Latvia joins the Eurozone
Latvia has become the 18th member of the Eurozone after joining on the second day of the New Year.
The country is located in the Baltic Sea and was previously part of the Soviet republic. It still depends heavily on Russia, but by adopting the Euro as its new currency there are hopes to strengthen links with the West and reduce Russian reliance.
Olli Rehn, an EU commissioner said that Latvia’s induction in the Eurozone marked “the completion of [the country’s] journey back to the political and economic heart of our continent”. After the economic crisis threatened Latvia with collapse in 2008, the country made an incredible turn around and is now the fastest-growing economy in the EU.
The fact that the country has met the stringent criteria to enter the single currency, which includes low public debt, low inflation, and long-term interest rates, is a testament to Latvia’s strength.

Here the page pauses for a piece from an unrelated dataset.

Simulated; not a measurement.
{"material": "A free film of polar orthorhombic (Pca2₁) ZrO2 with (001) faces, 4 layers of cations thick, at its crystal's own lattice, with 2 × (O replaced by 2 F) on each face of the cell", "series": ["A free film of polar orthorhombic (Pca2₁) ZrO2 with (001) faces, 4 layers of cations thick, at its crystal's own lattice, with both faces ended alike. What changes is the ending.", "A free film of polar orthorhombic (Pca2₁) ZrO2 with (001) faces, at its crystal's own lattice, with 2 × (O replaced by 2 F) on each face of the cell. What changes is the thickness.", "A free film of a compound in the phase polar orthorhombic (Pca2₁) with (001) faces, 4 layers of cations thick, at its crystal's own lattice, with 2 × (O replaced by 2 F) on each face of the cell. What changes is the compound.", "A free film of ZrO2 with faces that come from the fluorite cube's {100}, 4 layers of cations thick, at its crystal's own lattice, with 2 × (O replaced by 2 F) on each face of the cell. What changes is the phase and its face."], "method": "Plane-wave PAW DFT in VASP 6.6.1, with static nuclei and a 600 eV cutoff, on a neutral periodic film of Zr8O12F8 with 14 Å of vacuum and a dipole correction. It was cut from the crystal's r²SCAN+rVV10 structure (indexed on a cell of 5.273, 5.062 and 5.085 Å at 90.0°, 90.0° and 90.0°), with a face of 5.062 × 5.273 Å at 90.0°. Energies are on a 2×2 k-mesh that is shifted off Γ. Levels are on a 2×2 one with Γ, which can miss a band's edge, and so are HSE06's energies, as differences from r²SCAN+rVV10's. One-shot HSE06 is HSE06's energy and levels on r²SCAN+rVV10's orbitals, without self-consistency. There is no vibrational energy, substrate or electrode. The learned potential PET-MAD, with an electrostatic term of ours, relaxed 692 arrangements of a face on 1 cut between the layers of cations, with the inside held, and then 34 whole films. With its steps, r²SCAN+rVV10 relaxed 2 structures, and this is the lowest. The others ended +0.00 eV from it. One of DFT's starts had its inside as cut, in case PET-MAD had wrongly lost that form. One that only DFT keeps may have little or no barrier against leaving its phase. No larger cell was searched, and no other phase unless the film fell into it. Every atom was free, with no symmetry. The other functionals' values are single points on that structure and on its crystal's. By our own marks, a film keeps its phase if at most a twentieth of its middle layers' bonds break, as few are new, and as vectors they lie within 0.35 Å of the crystal's on average.", "known_errors": ["We have no measured energy for this sort of ending.", "The crystals' ionisation energies in HSE06, one-shot or self-consistent, against 9 from photoemission on oxides and GaN: 7% off on average (our mark is 10%), and 3 are too large in size; the changes between them are 71% off (mark 50%), and 24 of 27 go the right way. This missed our marks.", "A search with twice the effort, from another seed, found a lower form, by over 0.02 J/m², in 4 of 34 films with an ending or moved ions that keep their phase. The largest gain was 0.09 J/m², or 8% of their mean surface energy.", "In PBEsol, Quantum ESPRESSO's energies for each area differ from VASP's by 1.1% on average, in 77 of our bare films.", "On average over the 319 of our bare ZrO2 films that had both, one-shot HSE06 differs from self-consistent HSE06 by 0.2% in the energy for each area, +0.04 eV (+0.6%) in the ionisation energy and +0.12 eV (+2.3%) in the gap."], "doubts": ["Some of these results are doubtful; see the notes after them."], "thickness_at_the_crystal's_density_nm": 1.02, "r²SCAN+rVV10_phase": "Of the 42 bonds that its middle has as cut, it has broken 4, and it has made 2 new. As vectors they lie 0.65 Å from the crystal's. The coordination there is 6.7. So it has left its phase, as it was cut. Of the compound's crystals that we calculated, each turned and strained to fit, the nearest to its middle is monoclinic (P2₁/c), with the atoms a root-mean-square 0.20 Å off, and the next is non-polar orthorhombic (Pbcn), at 0.29 Å. That is no close fit.", "energies": {"about": "The film's energy over that of its crystal and the gases, for the area of its two faces, so it's their mean. The cell takes up 8 HF and gives off 4 H2O, as free molecules at 0 K.", "excess_energy_J_per_m2": {"r²SCAN+rVV10": -1.43, "r²SCAN": -1.585, "PBEsol": -1.369, "LDA": -1.541, "one-shot HSE06": -1.502, "HSE06": -1.508}, "the_compound's_usual_phase": "monoclinic (P2₁/c)", "the_film's_energy_over_that_phase's_crystal_and_the_gases_meV_per_cation": {"r²SCAN+rVV10": -560.9, "r²SCAN": -610.4, "PBEsol": -518.0, "LDA": -601.9, "one-shot HSE06": -563.4, "HSE06": -565.3}, "its_own_crystal's_part_of_that_meV_per_cation": {"r²SCAN+rVV10": 34.8, "r²SCAN": 50.0, "PBEsol": 52.3, "LDA": 40.1, "one-shot HSE06": 62.4, "HSE06": 62.7}, "coverage": "7.49 × (O replaced by 2 F) per nm²", "energy_of_the_change_from_the_bare_film_eV": {"for": "each (O replaced by 2 F)", "r²SCAN+rVV10": -2.627, "r²SCAN": -2.528, "PBEsol": -2.311, "LDA": -2.716, "one-shot HSE06": -2.346, "HSE06": -2.35, "methods_agree_on_the_sign": "yes"}}, "r²SCAN+rVV10_stress": {"about": "The film's stress beyond its crystal's, as the mean of its two faces. It's positive where a face would shrink, and x is along the cell's first axis.", "excess_stress_N_per_m": {"xx": -2.58, "yy": -3.52, "xy": 0.01}}, "r²SCAN+rVV10_polarisation": {"the_crystal's_bound_charge_by_formal_charges": "0.91 e on each face of the cell (55 μC/cm²), positive on the bottom"}, "levels_eV": {"the_top's_vacuum_over_the_bottom's": {"r²SCAN+rVV10": 0.0, "r²SCAN": 0.0, "PBEsol": 0.0, "LDA": 0.0, "HSE06": 0.0}, "about_the_edges": "Against the vacuum beside each face. The film's own edges are its last filled and first empty levels, wherever in the film they lie.", "the_film's_own_edges": {"r²SCAN+rVV10": {"top": {"ionisation_energy": 7.93, "electron_affinity": 3.38}, "bottom": {"ionisation_energy": 7.93, "electron_affinity": 3.39}, "gap": 4.55}, "one-shot HSE06": {"top": {"ionisation_energy": 8.67, "electron_affinity": 2.9}, "bottom": {"ionisation_energy": 8.68, "electron_affinity": 2.9}, "gap": 5.77}, "HSE06": {"top": {"ionisation_energy": 8.7, "electron_affinity": 3.01}, "bottom": {"ionisation_energy": 8.7, "electron_affinity": 3.02}, "gap": 5.68}}}, "r²SCAN+rVV10_structure": {"about": "Coordinations are Hoppe's effective ones, with their weighted bond lengths. An anion's charge is Bader's, with its hydrogens'. A face's anions are those down to 1.2 Å under its outer layer of cations.", "space_group_within_0.05_A": "P2_1/c", "its_cut_leaves_two_like_faces": false, "the_crystal": {"coordination": 6.8, "bond_A": 2.148, "bader_charge_e": 2.68, "anions": ["4 O on 3 cations at 2.12 Å, -1.33 e", "4 O on 4 cations at 2.19 Å, -1.35 e"]}, "layers_of_cations_from_the_top": {"coordination": [6.9, 6.7, 6.7, 6.9], "bond_A": [2.096, 2.13, 2.13, 2.096], "bader_charge_e": [2.78, 2.68, 2.68, 2.78]}, "spacings_between_them_A": [2.823, 2.349, 2.822], "their_changes_from_the_crystal's_percent": [11.0, -7.6, 11.0], "each_face's_anions_and_any_foreign_ones_inside": {"top": ["4 F on 2 cations at 2.12 Å, -0.75 e", "2 O on 3 cations at 2.08 Å, -1.29 e"], "bottom": ["4 F on 2 cations at 2.12 Å, -0.75 e", "2 O on 3 cations at 2.08 Å, -1.29 e"]}, "cell_A": [[5.062, 0.0, 0.0], [0.0, 5.273, 0.0], [0.0, 0.0, 24.5]], "fractional_positions": {"F": "0.9505 0.8776 0.7134; 0.0494 0.3776 0.7134; 0.4619 0.9708 0.6916; 0.5380 0.4709 0.6916; 0.9619 0.0497 0.3084; 0.0381 0.5497 0.3083; 0.4507 0.1430 0.2866; 0.5494 0.6430 0.2866", "Zr": "0.7903 0.1728 0.6631; 0.2096 0.6728 0.6631; 0.7118 0.5073 0.5479; 0.2882 0.0073 0.5479; 0.2118 0.5132 0.4521; 0.7882 0.0132 0.4521; 0.2904 0.8479 0.3369; 0.7097 0.3479 0.3369", "O": "0.0449 0.9727 0.6162; 0.9551 0.4727 0.6162; 0.5581 0.1967 0.5937; 0.4417 0.6967 0.5937; 0.9972 0.7425 0.5090; 0.0028 0.2425 0.5090; 0.4972 0.2779 0.4910; 0.5028 0.7779 0.4910; 0.0582 0.8238 0.4063; 0.9420 0.3237 0.4063; 0.5449 0.0480 0.3838; 0.4551 0.5480 0.3838"}}, "notes_on_the_results": {"doubts": ["This film has left the phase that it was cut from, so its values are those of what it became, and its energy for each area isn't that phase's surface energy. What such a film becomes depends on the search: two searches' energies for each area have been up to 9% apart.", "The bare film leaves this phase, so the energy of the change from it includes that, and is only rough. What such a film becomes depends on the search: two searches' energies for each area have been up to 9% apart."]}, "run_times": ["a crystal's r²SCAN+rVV10 relaxation in VASP, with steps from PET-MAD, 10 runs (12 to 24 atoms): 274 to 1,537 s each on 16 vCPUs (AMD EPYC, Intel Xeon).", "a search of the faces with the learned potential PET-MAD, 4 runs (24 to 28 atoms): 179 to 666 s each on 16 vCPUs (AMD EPYC, Intel Xeon).", "a film's r²SCAN+rVV10 relaxation in VASP, with steps from PET-MAD, 8 runs (24 to 28 atoms): 262 to 2,193 s each on 16 vCPUs (AMD EPYC, Intel Xeon).", "a film's single points in VASP, in r²SCAN+rVV10, r²SCAN, PBEsol and the LDA, with Bader's charges by critic2, 2 runs (24 to 28 atoms): 291 to 350 s each on 16 vCPUs (AMD EPYC).", "a film's one-shot HSE06 single point in VASP, after one in r²SCAN+rVV10, 2 runs (24 to 28 atoms): 175 to 859 s each on 16 vCPUs (AMD EPYC, Intel Xeon).", "a film's HSE06 single point in VASP, after one in r²SCAN+rVV10, 2 runs (24 to 28 atoms): 1,262 to 1,882 s each on 16 vCPUs (Intel Xeon).", "a crystal's single points in VASP, in r²SCAN+rVV10, r²SCAN, PBEsol and the LDA, with Bader's charges by critic2 (12 atoms): 222 s on 8 vCPUs (AMD EPYC).", "a crystal's one-shot HSE06 single point in VASP, after one in r²SCAN+rVV10, 3 runs (12 atoms): 152 to 197 s each on 8 vCPUs (AMD EPYC).", "a crystal's HSE06 single point in VASP, after one in r²SCAN+rVV10 (12 atoms): 718 s on 16 vCPUs (AMD EPYC).", "a crystal's single points in VASP, in r²SCAN+rVV10, r²SCAN, PBEsol and the LDA, with Bader's charges by critic2, 2 runs (12 atoms): 179 to 240 s each on 16 vCPUs (AMD EPYC).", "a crystal's HSE06 single point in VASP, after one in r²SCAN+rVV10, 2 runs (12 atoms): 1,148 to 1,197 s each on 32 vCPUs (AMD EPYC).", "a crystal's r²SCAN+rVV10 relaxation in VASP, with steps from PET-MAD, 2 runs (12 atoms): 330 to 446 s each on 8 vCPUs (Intel Xeon).", "a molecule's r²SCAN+rVV10 relaxation in VASP, and its single points in the other functionals, 2 runs (2 to 3 atoms): 457 to 496 s each on 16 vCPUs (AMD EPYC)."]}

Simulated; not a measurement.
{"material": "amorphous Ga₁O₁.₂₉N₀.₁₄ on 4H-SiC", "family": "amorphous insulators on GaN and silicon carbide", "design": {"channel": "4H-SiC", "host": "Ga", "guest": null, "share": 0.3, "nitrogen": 0.1}, "what": "one cell of amorphous Ga₁O₁.₂₉N₀.₁₄", "formula": "Ga51N7O66", "method": "Quenched from the melt with the learned potential PET-MAD, which also gave the vibrations, and relaxed with its cell in r²SCAN (our DFT code). The gap with vibrations is from one snapshot, so its difference from the gap at rest is noisy. A gap is at Γ. It passes over one filled level for every 20 anions, and up to as many empty ones that are spread over fewer than ten atoms. The optical permittivity is from r²SCAN in VASP.", "check_against_measurements": {"summary": "Barriers for holes were compared with 18 photoemission values from three groups, mostly of simple oxides on GaN. A change of insulator within one group's values was 0.63 eV off, against 1.03 eV for predicting no change, but among the metal oxides alone it was hardly better than predicting no change. Barriers for electrons failed the same check (1.6 eV off, no better than no change), and oxynitrides, the interface's own dipole and the other properties are unchecked.", "properties": {"barrier for holes": {"bar": "missed, with an error in a change of 0.63 eV, where 0.5 was allowed and predicting no change gives 1.03", "least_change_taken_as_resolved": "0.65 eV"}}, "failed": {"barrier for electrons": "an error in a change of 1.63 eV, against a bar of 0.50 and 1.60 for predicting no change"}}, "known_limit": "Against 12 measured cases on GaN and SiC, ten of this method's conduction edges were within about 0.8 eV, as often high as low. MgO's was about 3 eV too low, and that of an oxide of Al and Ti 1.5 eV too high. So a change in the barrier for electrons between insulators was no better than predicting none.", "caveats": ["By our own rule, a cell is partly crystallised if its cations' strongest Bragg peak is over half a perfect crystal's. Glassy ones have 0.15 to 0.4 of it, and some lie between.", "The hybrid's gaps of these glasses can miss those of real films by about 2 eV either way. Silica's is 9.9 eV against a measured 8.9 (Afanas'ev and Stesmans, 2000), and MgO's barriers on GaN are 2.3 eV for holes and 0.1 for electrons, against a measured 1.2 and 2.8 (Supardan and colleagues, 2019)."], "quench_ps": 14.7, "partly_crystallised": false, "density_g_cm3": 5.04, "optical_permittivity_zz": 3.649, "gap_ev": {"r2scan": 2.362, "hse06": 3.371, "dielectric_dependent_pbe0": 4.319, "dielectric_dependent_pbe0_with_vibrations": 4.271}, "cations": {"Ga": {"anions_around": 4.373, "median_bond_angstrom": 1.886}}, "largest_force_left_ev_angstrom": 0.02, "structure_from_learned_potential": {"lattice_angstrom": [[11.56, 0.0, 0.0], [0.0, 11.56, 0.0], [0.0, 0.0, 11.56]], "sites_fractional": [["Ga", 0.9861, 0.536, 0.5071], ["Ga", 0.5138, 0.765, 0.7781], ["O", 0.5425, 0.6224, 0.8465], ["Ga", 0.2564, 0.1808, 0.7483], ["N", 0.9434, 0.5707, 0.659], ["O", 0.2696, 0.0389, 0.2215], ["O", 0.5954, 0.5404, 0.4874], ["Ga", 0.8347, 0.8574, 0.1261], ["Ga", 0.1898, 0.149, 0.3112], ["O", 0.7439, 0.5026, 0.2618], ["Ga", 0.1868, 0.5317, 0.9455], ["O", 0.4069, 0.2505, 0.9288], ["Ga", 0.6365, 0.4884, 0.8467], ["O", 0.9591, 0.2442, 0.0687], ["N", 0.5719, 0.6332, 0.1125], ["O", 0.1928, 0.8875, 0.0249], ["Ga", 0.4094, 0.392, 0.8522], ["Ga", 0.2215, 0.8822, 0.7662], ["O", 0.7504, 0.5252, 0.9868], ["Ga", 0.0112, 0.3394, 0.1824], ["O", 0.6814, 0.1144, 0.6851], ["O", 0.1569, 0.5553, 0.7859], ["O", 0.5407, 0.9385, 0.2692], ["O", 0.1262, 0.9233, 0.636], ["Ga", 0.768, 0.0563, 0.5684], ["Ga", 0.3043, 0.3543, 0.2818], ["O", 0.8269, 0.6969, 0.1333], ["O", 0.97, 0.6486, 0.9227], ["Ga", 0.2931, 0.7714, 0.071], ["O", 0.6706, 0.3204, 0.107], ["O", 0.4384, 0.1459, 0.7086], ["Ga", 0.9677, 0.8908, 0.6199], ["Ga", 0.7502, 0.5362, 0.4187], ["Ga", 0.2687, 0.5632, 0.4544], ["O", 0.9504, 0.8649, 0.4654], ["Ga", 0.499, 0.446, 0.575], ["O", 0.3578, 0.5188, 0.5897], ["O", 0.7114, 0.9313, 0.4853], ["Ga", 0.0366, 0.2655, 0.9216], ["Ga", 0.2208, 0.467, 0.6702], ["O", 0.0312, 0.0415, 0.1736], ["O", 0.7866, 0.0865, 0.1322], ["O", 0.3045, 0.938, 0.4486], ["Ga", 0.7901, 0.6717, 0.6756], ["O", 0.653, 0.2488, 0.855], ["Ga", 0.4629, 0.6111, 0.9868], ["O", 0.8896, 0.2876, 0.2853], ["Ga", 0.2791, 0.2724, 0.0326], ["O", 0.173, 0.6641, 0.0381], ["O", 0.6575, 0.7468, 0.3421], ["N", 0.983, 0.4886, 0.1321], ["O", 0.5303, 0.916, 0.8413], ["Ga", 0.8818, 0.4314, 0.7287], ["Ga", 0.8884, 0.2827, 0.4448], ["O", 0.9475, 0.4028, 0.8743], ["Ga", 0.5518, 0.7751, 0.216], ["O", 0.4858, 0.802, 0.4742], ["O", 0.161, 0.3746, 0.9767], ["O", 0.1166, 0.7872, 0.8281], ["Ga", 0.9177, 0.51, 0.9878], ["Ga", 0.7075, 0.6804, 0.0225], ["Ga", 0.8054, 0.8143, 0.4071], ["O", 0.1485, 0.292, 0.2508], ["Ga", 0.6044, 0.7019, 0.5065], ["O", 0.2744, 0.0292, 0.8124], ["Ga", 0.5588, 0.9361, 0.4257], ["Ga", 0.0181, 0.9324, 0.3121], ["O", 0.7719, 0.68, 0.5081], ["O", 0.8546, 0.274, 0.7058], ["O", 0.4039, 0.7564, 0.9637], ["O", 0.24, 0.7117, 0.4804], ["O", 0.1323, 0.8346, 0.268], ["O", 0.0925, 0.0559, 0.3989], ["O", 0.1408, 0.4856, 0.527], ["N", 0.5246, 0.2902, 0.5366], ["O", 0.1002, 0.2196, 0.7694], ["O", 0.7456, 0.5203, 0.7406], ["O", 0.7659, 0.1815, 0.4684], ["O", 0.8479, 0.4309, 0.4921], ["O", 0.7129, 0.7825, 0.906], ["Ga", 0.6311, 0.9536, 0.9552], ["Ga", 0.6112, 0.2023, 0.4282], ["O", 0.5666, 0.0876, 0.0363], ["Ga", 0.9873, 0.1926, 0.661], ["Ga", 0.3943, 0.1823, 0.52], ["Ga", 0.5641, 0.2508, 0.9942], ["O", 0.3729, 0.3154, 0.1484], ["O", 0.9269, 0.1386, 0.8915], ["O", 0.3158, 0.2255, 0.3837], ["Ga", 0.9271, 0.077, 0.0467], ["Ga", 0.8461, 0.8681, 0.865], ["O", 0.2944, 0.3429, 0.7419], ["O", 0.5295, 0.4033, 0.7366], ["O", 0.6689, 0.8841, 0.1032], ["O", 0.5466, 0.428, 0.9664], ["O", 0.3452, 0.5123, 0.9369], ["O", 0.9129, 0.0455, 0.6368], ["O", 0.9315, 0.6091, 0.3748], ["O", 0.2543, 0.1395, 0.5885], ["O", 0.3304, 0.4965, 0.3316], ["Ga", 0.4244, 0.9953, 0.7574], ["Ga", 0.6279, 0.0394, 0.1784], ["O", 0.8635, 0.8927, 0.2756], ["O", 0.6367, 0.1725, 0.2761], ["Ga", 0.3421, 0.8071, 0.5445], ["N", 0.3718, 0.8407, 0.7007], ["Ga", 0.0237, 0.6635, 0.7686], ["O", 0.0193, 0.2525, 0.5206], ["Ga", 0.1706, 0.0265, 0.0938], ["Ga", 0.8932, 0.5777, 0.2253], ["Ga", 0.7703, 0.2327, 0.1962], ["Ga", 0.5745, 0.2353, 0.7021], ["N", 0.8946, 0.7941, 0.7275], ["O", 0.1769, 0.1549, 0.0021], ["O", 0.3758, 0.7903, 0.2106], ["O", 0.5148, 0.0774, 0.4772], ["O", 0.6277, 0.7339, 0.6645], ["Ga", 0.7829, 0.1561, 0.817], ["N", 0.936, 0.8958, 0.0034], ["Ga", 0.0638, 0.7831, 0.9856], ["O", 0.7562, 0.0036, 0.8739], ["Ga", 0.2764, 0.8876, 0.296], ["Ga", 0.1832, 0.0148, 0.5214], ["Ga", 0.6497, 0.4792, 0.1241]]}, "structure_after_r2scan": {"lattice_angstrom": [[11.682, 0.175, -0.27], [0.175, 11.263, 0.028], [-0.27, 0.028, 11.803]], "sites_fractional": [["Ga", 0.9665, 0.5484, 0.5075], ["Ga", 0.5267, 0.7712, 0.7737], ["O", 0.5342, 0.6268, 0.8441], ["Ga", 0.2456, 0.1878, 0.7417], ["N", 0.938, 0.5695, 0.662], ["O", 0.2655, 0.0207, 0.238], ["O", 0.5902, 0.5398, 0.5022], ["Ga", 0.8439, 0.8604, 0.133], ["Ga", 0.1957, 0.1404, 0.3198], ["O", 0.7418, 0.4931, 0.2528], ["Ga", 0.1908, 0.5314, 0.939], ["O", 0.4091, 0.2501, 0.9273], ["Ga", 0.6373, 0.4953, 0.8458], ["O", 0.9634, 0.2408, 0.0646], ["N", 0.5689, 0.6312, 0.1044], ["O", 0.1888, 0.886, 0.0366], ["Ga", 0.4119, 0.3915, 0.8455], ["Ga", 0.2271, 0.8818, 0.7748], ["O", 0.7495, 0.5305, 0.9881], ["Ga", 0.0061, 0.3306, 0.1852], ["O", 0.6899, 0.1112, 0.6753], ["O", 0.1563, 0.5605, 0.782], ["O", 0.5603, 0.9127, 0.2608], ["O", 0.1297, 0.9293, 0.6471], ["Ga", 0.7715, 0.0587, 0.5573], ["Ga", 0.2958, 0.3497, 0.2781], ["O", 0.8232, 0.6979, 0.1386], ["O", 0.9766, 0.6468, 0.9241], ["Ga", 0.2912, 0.7668, 0.0815], ["O", 0.6726, 0.3119, 0.1031], ["O", 0.4456, 0.1428, 0.6923], ["Ga", 0.9734, 0.8952, 0.6342], ["Ga", 0.7152, 0.546, 0.3991], ["Ga", 0.2596, 0.5688, 0.448], ["O", 0.9726, 0.8592, 0.4847], ["Ga", 0.4906, 0.447, 0.5764], ["O", 0.3482, 0.5243, 0.5849], ["O", 0.7274, 0.929, 0.4714], ["Ga", 0.0398, 0.2623, 0.9251], ["Ga", 0.2166, 0.4779, 0.664], ["O", 0.0312, 0.0393, 0.1738], ["O", 0.7917, 0.0775, 0.1312], ["O", 0.2964, 0.949, 0.4584], ["Ga", 0.7916, 0.6754, 0.6772], ["O", 0.6518, 0.2369, 0.8487], ["Ga", 0.4579, 0.6194, 0.9788], ["O", 0.8911, 0.274, 0.2839], ["Ga", 0.2856, 0.2691, 0.0281], ["O", 0.1773, 0.6567, 0.0402], ["O", 0.6312, 0.6935, 0.3466], ["N", 0.9775, 0.4868, 0.1425], ["O", 0.5325, 0.9204, 0.8423], ["Ga", 0.8809, 0.4356, 0.7395], ["Ga", 0.8817, 0.2927, 0.4389], ["O", 0.9461, 0.4045, 0.883], ["Ga", 0.5328, 0.7429, 0.2263], ["O", 0.4963, 0.8212, 0.4832], ["O", 0.1652, 0.3736, 0.9704], ["O", 0.1185, 0.7932, 0.8341], ["Ga", 0.9171, 0.5137, 0.9957], ["Ga", 0.7004, 0.6949, 0.03], ["Ga", 0.8455, 0.7965, 0.4174], ["O", 0.1457, 0.284, 0.2532], ["Ga", 0.6052, 0.7052, 0.5132], ["O", 0.2795, 0.0372, 0.8115], ["Ga", 0.5747, 0.9379, 0.4136], ["Ga", 0.0219, 0.9395, 0.3079], ["O", 0.7699, 0.686, 0.5113], ["O", 0.8488, 0.2791, 0.7086], ["O", 0.3936, 0.7674, 0.9734], ["O", 0.2781, 0.7271, 0.4475], ["O", 0.1231, 0.8221, 0.276], ["O", 0.0856, 0.0624, 0.4013], ["O", 0.1303, 0.5169, 0.5254], ["N", 0.5209, 0.2904, 0.5331], ["O", 0.0947, 0.225, 0.7704], ["O", 0.7447, 0.5258, 0.7468], ["O", 0.7605, 0.1948, 0.4666], ["O", 0.8388, 0.4495, 0.4657], ["O", 0.7149, 0.7732, 0.8974], ["Ga", 0.6383, 0.9608, 0.9499], ["Ga", 0.6041, 0.2068, 0.4208], ["O", 0.5696, 0.086, 0.0341], ["Ga", 0.9812, 0.2026, 0.6605], ["Ga", 0.3951, 0.1758, 0.5231], ["Ga", 0.5709, 0.2481, 0.9851], ["O", 0.3678, 0.3124, 0.1517], ["O", 0.9314, 0.1341, 0.8891], ["O", 0.3168, 0.2234, 0.3869], ["Ga", 0.9273, 0.0742, 0.0429], ["Ga", 0.8458, 0.8604, 0.871], ["O", 0.292, 0.3473, 0.7364], ["O", 0.5268, 0.4048, 0.7337], ["O", 0.6828, 0.8816, 0.0875], ["O", 0.5529, 0.4242, 0.9566], ["O", 0.3478, 0.5137, 0.9287], ["O", 0.9159, 0.053, 0.6313], ["O", 0.926, 0.641, 0.3729], ["O", 0.2489, 0.1473, 0.5878], ["O", 0.3135, 0.4954, 0.3295], ["Ga", 0.4229, 0.9997, 0.7572], ["Ga", 0.6317, 0.0251, 0.1727], ["O", 0.8706, 0.8881, 0.2849], ["O", 0.6394, 0.1585, 0.2751], ["Ga", 0.3551, 0.8212, 0.5485], ["N", 0.3741, 0.84, 0.7045], ["Ga", 0.0209, 0.6661, 0.7723], ["O", 0.0094, 0.2729, 0.5277], ["Ga", 0.1729, 0.0268, 0.1066], ["Ga", 0.8869, 0.5763, 0.2322], ["Ga", 0.7666, 0.2217, 0.2011], ["Ga", 0.5792, 0.2326, 0.6938], ["N", 0.8969, 0.7973, 0.7331], ["O", 0.181, 0.1511, 0.0081], ["O", 0.3696, 0.7727, 0.2237], ["O", 0.5172, 0.0774, 0.4622], ["O", 0.6333, 0.7396, 0.6666], ["Ga", 0.788, 0.1534, 0.8097], ["N", 0.9358, 0.8916, 0.0087], ["Ga", 0.0672, 0.7834, 0.9879], ["O", 0.7596, 0.0031, 0.8713], ["Ga", 0.2673, 0.8545, 0.3219], ["Ga", 0.1727, 0.0192, 0.5286], ["Ga", 0.6548, 0.4758, 0.1108]]}, "run_times": ["r²SCAN and HSE06 on the channel's crystal in our DFT code (8 atoms): 8 s on 16 vCPUs (Intel Xeon).", "melt, quench and vibrations of the glass with PET-MAD, 6 runs (124 atoms): 2,705 to 3,780 s each on 4 vCPUs (AMD EPYC).", "r²SCAN relaxation of the glass in our DFT code, 6 runs (124 atoms): 162 to 2,187 s each on 16 vCPUs (AMD EPYC, Intel Xeon).", "levels of the glass in our DFT code, once with HSE06 and twice with dielectric-dependent PBE0, 6 runs (124 atoms): 413 to 1,172 s each on 16 vCPUs (AMD EPYC, Intel Xeon).", "melt and quench of the insulator on the channel with PET-MAD, 10 runs (296 atoms): 1,343 to 1,649 s each on 16 vCPUs (AMD EPYC).", "r²SCAN relaxation of the stack in our DFT code, 10 runs (392 atoms): 170 to 544 s each on 16 vCPUs (Intel Xeon)."]}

Implementing the Euro has been welcomed by the Latvian government and most business owners, with the general attitude optimistic that the change will attract more foreign investment and improve the country’s credit rating. The Latvian Prime Minister Valdis Dombrovskis said “It’s a big opportunity for Latvia’s economic development”.
Ilmars Rimsevics, governor of the Latvian central bank, said that the”Euro brings stability and certainty, definitely attracting investment, so new jobs, new taxes and so on. So being in the second largest currency union I think will definitely mean more popularity.”
Despite this, opinion polls projected that over half of Latvian residents were against the Euro. Many people are unhappy with losing the traditional lats currency and are concerned that prices will rise from the New Year.
One of the major benefits for Latvia on joining the Eurozone is bringing the country closer to the West and opening up access to the European markets. Latvia has close economic links to Russia, and while the Russian export market and banking system will remain an important connection Latvia, the Eurozone places the country more centrally in European trading.